The Conjuring 2 movie review: There was a crooked man!
Director James Wan has held the ropes tightly and has not hurried to reach the end.
Cast: Vera Farmiga, Patrick Wilson, Frances O’Connor, Madison Wolfe, Bonnie Aarons, Bob Adrian
Director: James Wan
The modern world is helping us forget what it feels like to be scared. Our city spaces have stopped manifesting themselves with mythologies and horror stories. Horror is more about the individual within the corridors, moving swiftly in the darkness of the night and lurking around corners, for some reason we have stopped believing in spirits and demons and Satan, they have become glamorous characters in popular daily soaps.
In such a situation, a horror movie that has the ability to shake you from inside is a refresher.
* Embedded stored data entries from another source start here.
La 3.897 2.155 -1.425
O 1.781 1.232 -1.051
O 0.042 11.35 -1.133
O 3.894 -2.47 -1.032
O 9.775 -5.729 -0.871
O 7.822 -2.264 -0.885
O 11.723 -2.205 -0.898
O 5.95 1.151 -0.911
O 9.86 1.181 -0.862
O 3.905 4.502 -0.889
O 7.911 4.553 -0.85
O 1.872 7.944 -0.877
O 5.9 7.859 -0.877

A periodic cell (AlLa47O73, charge +1, net moment 1 μB), relaxed in DD-r2SCAN (22.5% exact exchange):
121
Lattice="0 13.59 0 11.7693 -6.795 0 0 -6.795 -12.2225" pbc="T T T"
Al 2.012 -5.712 -11.511
O 3.566 -4.758 -11.448
O 1.949 -1.125 -11.4
O 9.804 -1.133 -11.356
O 3.913 2.273 -11.369
O 1.993 6.07 -11.417
O 9.848 -7.962 -11.274
O 5.828 -7.887 -11.31
O 0.472 -4.815 -11.265
O 7.834 -4.532 -11.32
O 5.855 -1.154 -11.305
O 0.016 2.296 -11.319
O 7.888 2.251 -11.274
La 3.862 4.517 -10.775
La 7.829 -9.051 -10.67
La 9.833 -5.664 -10.671
La 5.874 -5.599 -10.744
La 0.093 -2.374 -10.668
La 3.848 -2.343 -10.688
La 7.857 -2.246 -10.682
La 1.96 1.11 -10.699
La 5.886 1.124 -10.684
La 9.933 1.108 -10.655
La 0.045 4.622 -10.687
O 2.945 -5.886 -9.467
O 5.702 -3.498 -9.272
O 1.965 3.58 -9.275
O 9.984 -10.296 -9.229
O 3.848 -6.834 -9.223
O 7.776 -6.789 -9.189
O 9.803 -3.406 -9.168
O 0.029 0.003 -9.152
O 3.897 0.034 -9.185
O 7.859 -0.011 -9.155
O 5.832 3.446 -9.204
O 2.015 -3.019 -9.06
O 11.539 -0.219 -9.018
La 9.862 -7.947 -7.691
La 7.814 -4.569 -7.687
La 11.717 -4.53 -7.674
La 9.77 -1.158 -7.659
La 1.959 -1.082 -7.653
La 5.867 -1.084 -7.679
La 7.889 2.22 -7.687
La 3.939 2.34 -7.699
La 5.965 5.635 -7.651
La 0.03 9.037 -7.687
La 3.893 -4.401 -7.602
La 1.814 5.668 -7.645
O 7.752 -2.321 -7.054
O 7.887 4.497 -7.073
O 3.9 4.632 -7.065
O 11.766 -9.081 -6.979
O 5.822 -5.674 -7.03
O 9.785 -5.69 -7.043
O 9.822 1.142 -6.984
O 5.887 1.172 -7.047
O 1.965 1.251 -7.026
O 1.976 7.937 -6.962
O 11.739 -2.316 -6.938
O 3.947 -2.196 -6.927
O 9.797 -7.945 -5.259
O 7.823 -4.558 -5.255
O 5.934 5.653 -5.251
O 11.732 -4.557 -5.197
O 3.927 -4.49 -5.159
O 1.953 -1.083 -5.153
O 5.911 -1.09 -5.239
O 9.762 -1.149 -5.202
O 3.943 2.324 -5.246
O 7.866 2.261 -5.238
O 1.915 5.673 -5.215
O 0 9.04 -5.209
La 11.758 -9.073 -4.583
La 5.878 -5.667 -4.573
La 9.774 -5.697 -4.582
La 7.814 -2.294 -4.576
La 9.814 1.111 -4.564
La 1.968 1.195 -4.619
La 5.898 1.155 -4.592
La 7.868 4.507 -4.568
La 3.911 4.59 -4.615
La 11.735 -2.272 -4.548
La 3.95 -2.21 -4.543
La 1.957 7.941 -4.549
O 5.923 -3.362 -3.051
O 4.009 0.024 -3.09
O 1.964 3.422 -3.104
O 5.908 3.407 -3.062
O 3.948 6.765 -3.075
O 11.683 -6.814 -3.044
O 9.776 -3.425 -3.025
O 7.82 0.011 -3.002
O 11.741 -0.047 -3.017
O 9.8 3.408 -3.034
O 7.89 6.802 -3.034
O 1.93 10.196 -3.048
La 11.757 -4.555 -1.654
La 1.942 -1.158 -1.691
La 3.946 2.279 -1.692
La 5.894 -1.103 -1.556
La 7.871 2.27 -1.557
La 1.947 5.639 -1.57
La 9.814 5.676 -1.551
La 3.931 9.045 -1.58
La 7.872 -4.527 -1.508
La 9.818 -1.147 -1.506
La 5.882 5.647 -1.533
La 0.004 9.068 -1.534
O 1.967 1.119 -1.118
O 11.765 -2.362 -0.864
O 3.885 -2.267 -0.936
O 9.817 1.121 -0.861
O 5.873 1.191 -0.879
O 3.924 4.478 -0.895
O 7.845 4.533 -0.878
O 1.968 7.919 -0.929
O 5.896 7.926 -0.889
O 0.048 11.347 -0.881
O 9.871 -5.62 -0.826
O 7.83 -2.252 -0.838

A periodic cell (AlLa47O73), relaxed in DD-r2SCAN (22.5% exact exchange):
121
Lattice="0 13.59 0 11.7693 -6.795 0 0 -6.795 -12.2225" pbc="T T T"
O 3.649 -4.716 -11.417
O 1.953 -1.111 -11.4
O 9.798 -1.142 -11.373
O 3.921 2.285 -11.356
O 1.997 6.002 -11.424
O 9.857 -7.965 -11.292
O 5.863 -7.903 -11.312
Al 2.092 -5.731 -11.297
O 7.843 -4.535 -11.324
O 5.857 -1.14 -11.319
O 7.899 2.248 -11.28
O 0.01 2.296 -11.33
O 0.501 -4.819 -11.18
La 3.869 4.554 -10.753
La 7.853 -9.061 -10.672
La 9.829 -5.672 -10.677
La 5.841 -5.611 -10.74
La 0.106 -2.377 -10.652
La 3.863 -2.333 -10.7
La 7.847 -2.254 -10.681
La 1.965 1.127 -10.698
La 5.896 1.129 -10.68
La 0.044 4.623 -10.695
La 9.951 1.096 -10.639
O 2.614 -6.035 -9.409
O 3.877 -6.764 -9.259
O 5.741 -3.461 -9.287
O 1.966 3.561 -9.287
O 9.961 -10.28 -9.218
O 7.827 -6.809 -9.167
O 9.8 -3.405 -9.164
O 0.022 0.005 -9.158
O 3.9 0.036 -9.184
O 7.853 -0.013 -9.156
O 5.865 3.431 -9.178
O 2.003 -3.007 -9.071
O 11.47 -0.217 -9.053
La 9.847 -7.925 -7.677
La 7.806 -4.567 -7.693
La 3.808 -4.49 -7.721
La 11.731 -4.5 -7.681
La 9.775 -1.161 -7.654
La 1.962 -1.087 -7.659
La 5.852 -1.116 -7.68
La 7.868 2.226 -7.679
La 3.938 2.336 -7.697
La 5.941 5.643 -7.67
La 1.875 5.753 -7.717
La 0 9.049 -7.662
O 5.81 -5.669 -7.066
O 7.879 4.506 -7.054
O 3.904 4.615 -7.057
O 11.756 -9.078 -6.97
O 9.792 -5.669 -7.034
O 3.937 -2.252 -6.971
O 7.755 -2.321 -7.039
O 9.809 1.146 -6.969
O 1.967 1.246 -7.035
O 5.879 1.155 -7.038
O 0.008 4.516 -6.968
O 1.904 7.973 -6.859
O 7.818 -4.56 -5.258
O 5.926 5.666 -5.259
O 9.801 -7.925 -5.234
O 3.915 -4.515 -5.199
O 11.742 -4.538 -5.225
O 9.769 -1.155 -5.196
O 1.957 -1.088 -5.183
O 5.891 -1.105 -5.238
O 3.942 2.318 -5.247
O 7.849 2.262 -5.23
O 11.728 2.268 -5.157
O 1.944 5.679 -5.198
La 11.764 -9.058 -4.57
La 5.854 -5.651 -4.602
La 9.787 -5.664 -4.575
La 3.931 -2.252 -4.579
La 7.812 -2.294 -4.576
La 11.762 -2.263 -4.571
La 5.883 1.145 -4.585
La 9.793 1.109 -4.552
La 1.966 1.186 -4.621
La 7.86 4.515 -4.569
La 3.916 4.585 -4.616
La 1.947 7.95 -4.524
O 5.904 -3.374 -3.065
O 3.973 0.032 -3.08
O 1.955 3.385 -3.082
O 5.919 3.42 -3.067
O 3.968 6.781 -3.062
O 1.957 10.208 -3.06
O 11.747 -6.769 -3.042
O 9.775 -3.436 -3.037
O 11.742 -0.067 -3.004
O 7.814 -0.001 -3.025
O 9.779 3.42 -3.017
O 7.901 6.809 -3.01
La 1.967 -1.126 -1.652
La 5.904 -1.114 -1.559
La 0.052 2.215 -1.592
La 3.932 2.271 -1.645
La 7.865 2.274 -1.551
La 1.948 5.648 -1.565
La 9.806 5.674 -1.55
La 3.943 9.059 -1.568
La 7.894 -4.541 -1.509
La 9.837 -1.164 -1.513
La 11.768 2.28 -1.537
La 5.883 5.662 -1.544
O 2.004 1.118 -0.985
O 3.908 -2.259 -0.92
O 7.843 -2.263 -0.856
O 9.818 1.114 -0.879
O 5.878 1.171 -0.891
O 3.923 4.498 -0.905
O 7.839 4.534 -0.878
O 1.968 7.932 -0.933
O 5.905 7.938 -0.882
O 0.042 11.348 -0.9
O 9.896 -5.624 -0.817
O 0.012 4.424 -0.848

A periodic cell (AlLa47O73, charge -2), relaxed in DD-r2SCAN (22.5% exact exchange):
121
Lattice="0 13.59 0 11.7693 -6.795 0 0 -6.795 -12.2225" pbc="T T T"
O 3.708 -6.92 -12.135
Al 11.72 -2.286 -11.535
O 0 -4.501 -11.377
O 3.937 2.244 -11.371
O 9.818 -7.876 -11.313
O 7.792 -4.559 -11.344
O 11.73 -4.055 -11.325
O 10.195 -1.389 -11.323
O 5.926 -1.154 -11.309
O 1.951 -1.061 -11.333
O 7.894 2.218 -11.31
O 5.966 -8.059 -11.221
O 3.874 -4.402 -11.221
O 1.453 5.371 -11.217
La 1.974 -5.803 -10.797
La 3.801 4.601 -10.791
La 5.746 -5.758 -10.746
La 9.807 -5.561 -10.664
La 7.927 -2.311 -10.66
La 0.022 -2.249 -10.682
La 9.918 1.034 -10.673
La 5.891 1.136 -10.675
La 1.918 1.272 -10.678
La 7.918 -9.107 -10.649
La 3.908 -2.186 -10.649
O 0.01 0.192 -9.264
O 9.854 -10.187 -9.177
O 3.829 -6.866 -9.164
O 7.984 -0.098 -9.241
O 3.92 0.021 -9.153
O 7.886 -6.8 -9.127
O 9.523 -3.539 -9.07
O 5.895 -3.36 -9.092
O 1.927 -3.269 -9.118
O 11.745 0.313 -9.066
O 5.927 3.289 -9.099
O 2.194 3.21 -9.038
La 1.945 5.659 -7.753
La 9.776 -7.901 -7.671
La 3.911 -4.519 -7.698
La 7.821 -4.542 -7.684
La 9.814 -1.146 -7.711
La 7.836 2.247 -7.669
La 0.018 2.299 -7.72
La 3.93 2.264 -7.663
La 5.861 5.623 -7.693
La 0.001 9.082 -7.699
La 5.896 -1.182 -7.632
La 1.986 -1.109 -7.644
O -0.001 4.546 -7.065
O 5.825 -5.714 -7.038
O 9.843 -5.674 -6.996
O 3.92 -2.266 -6.971
O 0 -2.165 -7.005
O 7.843 -2.244 -6.951
O 5.931 1.066 -6.98
O 9.775 1.118 -6.996
O 3.917 4.542 -6.983
O 7.842 4.513 -7.029
O 1.983 7.94 -7.02
O 1.933 1.126 -6.94
O 1.949 5.67 -5.284
O 9.773 -7.939 -5.231
O 3.941 -4.543 -5.244
O 7.827 -4.55 -5.232
O 11.761 -4.477 -5.244
O 5.875 -1.16 -5.162
O 1.986 -1.125 -5.171
O 9.812 -1.146 -5.234
O 3.936 2.258 -5.169
O 7.825 2.261 -5.229
O 11.748 2.29 -5.238
O 5.877 5.641 -5.234
La 5.888 -5.681 -4.594
La 9.822 -5.658 -4.613
La 0.008 -2.234 -4.589
La 9.792 1.118 -4.609
La 1.926 1.163 -4.552
La 3.89 4.533 -4.564
La 7.822 4.513 -4.588
La 0.018 4.562 -4.597
La 1.952 7.939 -4.629
La 3.92 -2.309 -4.529
La 7.849 -2.284 -4.542
La 5.886 1.11 -4.54
O 11.666 -6.741 -3.18
O 1.954 10.087 -3.164
O 5.914 -3.501 -3.074
O 7.909 0.033 -3.052
O 11.762 0.036 -3.085
O 9.789 3.401 -3.072
O 1.905 3.498 -3.111
O 3.894 6.755 -3.051
O 7.849 6.756 -3.052
O 9.756 -3.402 -3.035
O 3.931 -0.011 -3.03
O 5.961 3.421 -3.021
La 9.801 5.679 -1.683
La 0.014 9.062 -1.694
La 11.662 -4.461 -1.591
La 7.876 2.283 -1.557
La 3.924 8.935 -1.589
La 7.825 -4.537 -1.535
La 9.765 -1.087 -1.529
La 2.115 -1.042 -1.522
La 5.903 5.598 -1.526
La 1.956 5.656 -1.542
La 5.774 -1.124 -1.428
La 3.899 2.159 -1.432
O 1.784 1.228 -1.051
O 0.04 11.357 -1.116
O 3.901 -2.47 -1.035
O 9.786 -5.737 -0.872
O 7.833 -2.266 -0.885
O 11.74 -2.213 -0.898
O 5.959 1.158 -0.92
O 9.873 1.18 -0.865
O 3.913 4.51 -0.89
O 7.919 4.56 -0.855
O 5.905 7.872 -0.883
O 1.875 7.951 -0.877

A periodic cell (AlLa47O73, charge +1, net moment 1 μB), relaxed in r2SCAN:
121
Lattice="0 13.632 0 11.8057 -6.816 0 0 -6.816 -12.2535" pbc="T T T"
Al 2.016 -5.745 -11.491
O 3.577 -4.761 -11.457
O 1.952 -1.124 -11.43
O 9.834 -1.138 -11.387
O 0.012 2.298 -11.352
O 3.927 2.284 -11.394
O 1.99 6.066 -11.436
O 9.88 -7.99 -11.308
O 5.851 -7.914 -11.336
O 0.467 -4.836 -11.267
O 7.857 -4.552 -11.346
O 5.881 -1.15 -11.339
O 7.915 2.258 -11.308
La 5.891 -5.62 -10.755
La 3.872 4.539 -10.796
La 7.857 -9.082 -10.698
La 9.862 -5.688 -10.698
La 0.096 -2.384 -10.693
La 3.866 -2.32 -10.701
La 7.88 -2.256 -10.707
La 1.966 1.119 -10.725
La 5.908 1.131 -10.711
La 9.963 1.111 -10.681
La 0.042 4.627 -10.716
O 2.918 -5.856 -9.533
O 3.841 -6.844 -9.252
O 5.729 -3.498 -9.299
O 1.967 3.58 -9.303
O 10.007 -10.325 -9.25
O 7.806 -6.811 -9.212
O 9.834 -3.418 -9.191
O 0.024 0.003 -9.174
O 3.91 0.015 -9.223
O 7.886 -0.013 -9.178
O 5.861 3.451 -9.223
O 2.014 -3.019 -9.088
O 11.577 -0.218 -9.039
La 9.892 -7.969 -7.71
La 7.844 -4.582 -7.706
La 11.758 -4.541 -7.698
La 9.803 -1.161 -7.679
La 1.964 -1.089 -7.674
La 5.888 -1.094 -7.699
La 7.911 2.229 -7.709
La 3.953 2.349 -7.724
La 1.828 5.7 -7.685
La 5.983 5.656 -7.678
La 0.025 9.067 -7.712
La 3.9 -4.43 -7.642
O 5.845 -5.689 -7.052
O 9.818 -5.705 -7.057
O 7.781 -2.328 -7.066
O 5.902 1.171 -7.07
O 1.975 1.252 -7.05
O 7.911 4.515 -7.088
O 3.914 4.645 -7.093
O 11.8 -9.111 -6.994
O 11.781 -2.32 -6.962
O 3.96 -2.213 -6.952
O 9.851 1.147 -7.001
O 1.974 7.967 -6.976
O 9.83 -7.968 -5.266
O 7.849 -4.572 -5.265
O 5.927 -1.097 -5.252
O 3.956 2.333 -5.269
O 7.887 2.269 -5.252
O 5.951 5.672 -5.268
O 11.774 -4.569 -5.214
O 3.938 -4.511 -5.179
O 9.794 -1.152 -5.211
O 1.96 -1.088 -5.17
O 11.804 2.252 -5.219
O 1.924 5.693 -5.235
La 11.797 -9.103 -4.591
La 5.895 -5.683 -4.587
La 9.809 -5.71 -4.59
La 7.838 -2.3 -4.583
La 11.777 -2.277 -4.564
La 3.961 -2.226 -4.559
La 9.842 1.118 -4.574
La 1.978 1.197 -4.635
La 5.914 1.157 -4.606
La 7.893 4.523 -4.579
La 3.923 4.606 -4.632
La 1.963 7.965 -4.558
O 5.937 -3.372 -3.063
O 4.016 0.036 -3.097
O 1.98 3.424 -3.109
O 5.916 3.413 -3.067
O 3.961 6.78 -3.082
O 1.94 10.227 -3.058
O 11.732 -6.827 -3.045
O 9.808 -3.439 -3.034
O 11.782 -0.051 -3.022
O 7.834 0.014 -3.009
O 9.827 3.416 -3.044
O 7.915 6.82 -3.039
La 11.803 -4.577 -1.652
La 1.947 -1.157 -1.69
La 3.956 2.287 -1.7
La 5.913 -1.104 -1.559
La 7.889 2.271 -1.56
La 1.955 5.657 -1.574
La 9.842 5.691 -1.558
La 3.944 9.078 -1.583
La 7.899 -4.543 -1.517
La 9.853 -1.156 -1.514
La 5.9 5.665 -1.54
La 0.002 9.093 -1.542
O 1.981 1.122 -1.086
O 3.898 -2.269 -0.935
O 9.845 1.121 -0.868
O 5.881 1.195 -0.869
O 0 4.442 -0.866
O 3.937 4.488 -0.886
O 7.868 4.542 -0.881
O 1.976 7.946 -0.931
O 5.914 7.953 -0.894
O 0.045 11.378 -0.889
O 9.904 -5.64 -0.829
O 7.854 -2.26 -0.846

When you return home and start noticing the creaking cupboards, the dripping tap that just wouldn’t stop, and the doors that keep banging due to wind, that’s when you can confirm that the movie has successfully planted the seed of terror in you.
Such is The Conjuring 2, with its legacy from the previous episode and the demon that travels across the oceans to England to haunt another family. In this episode, Ed (Patrick Wilson) and his wife (Vera Farmiga), the paranormal investigators, are threatened of their lives, and they must overcome their own fears to be able to rise up and see what is not obvious and face the demon in a battle that might very well wipe them off. It is an interesting case of terror travelling places.
Janet Hodgeson (Madison Wolfe), the 11-year-old who is the target of the demon is a lovely unsuspecting girl, who is missing her father. Her ingenuity is worth looking at in the film, while her mother Peggy (Frances O’Connor) does not seem to be at grips with what she is doing. In some moments, it does feel like a dreadful sequel, but it quickly manages to overcome and again starts making you feel uncomfortable. A suggestion however is to find a seat which would not be surrounded by cheering people, as they really don’t know how to enjoy a good horror movie.
Director James Wan has held the ropes tightly and has not hurried to reach the end. The first half of the movie is just about establishing the case, which is incredible as it allows you to settle down, check your cell phones and finish that really important piece of chatter before gently placing the horror in you. The second half is mostly about the investigation and about trying to get rid of the demon.
The most interesting bit however is the turntable toy that helps the little brother recover from his stuttering by singing along to the rhyme There was a crooked man. The rhyme seems to grow in you, and you cannot resist singing it, and soon enough you are filled with terror of the crooked man standing in front of you. The rhyme has its own mythology, something that is indeed worth looking up to. I am trying to stop humming it, but it starts again and again in my head.
Not many movies make you want to stay for the credits, but this one sure has nice credits, where they reveal some real pictures from the actual haunting and investigation on which the movie is based. It also plays the original sound recording made at that time. The brief recording insists that it is not just a horror movie that you saw, but it is indeed something that is present in the world around us, beneath the bed that we so comfortably sleep on, behind the cupboard ready to jump out, sneaking up behind you all the time, waiting for an opportunity to possess you, speak to you, levitate you and teleport you.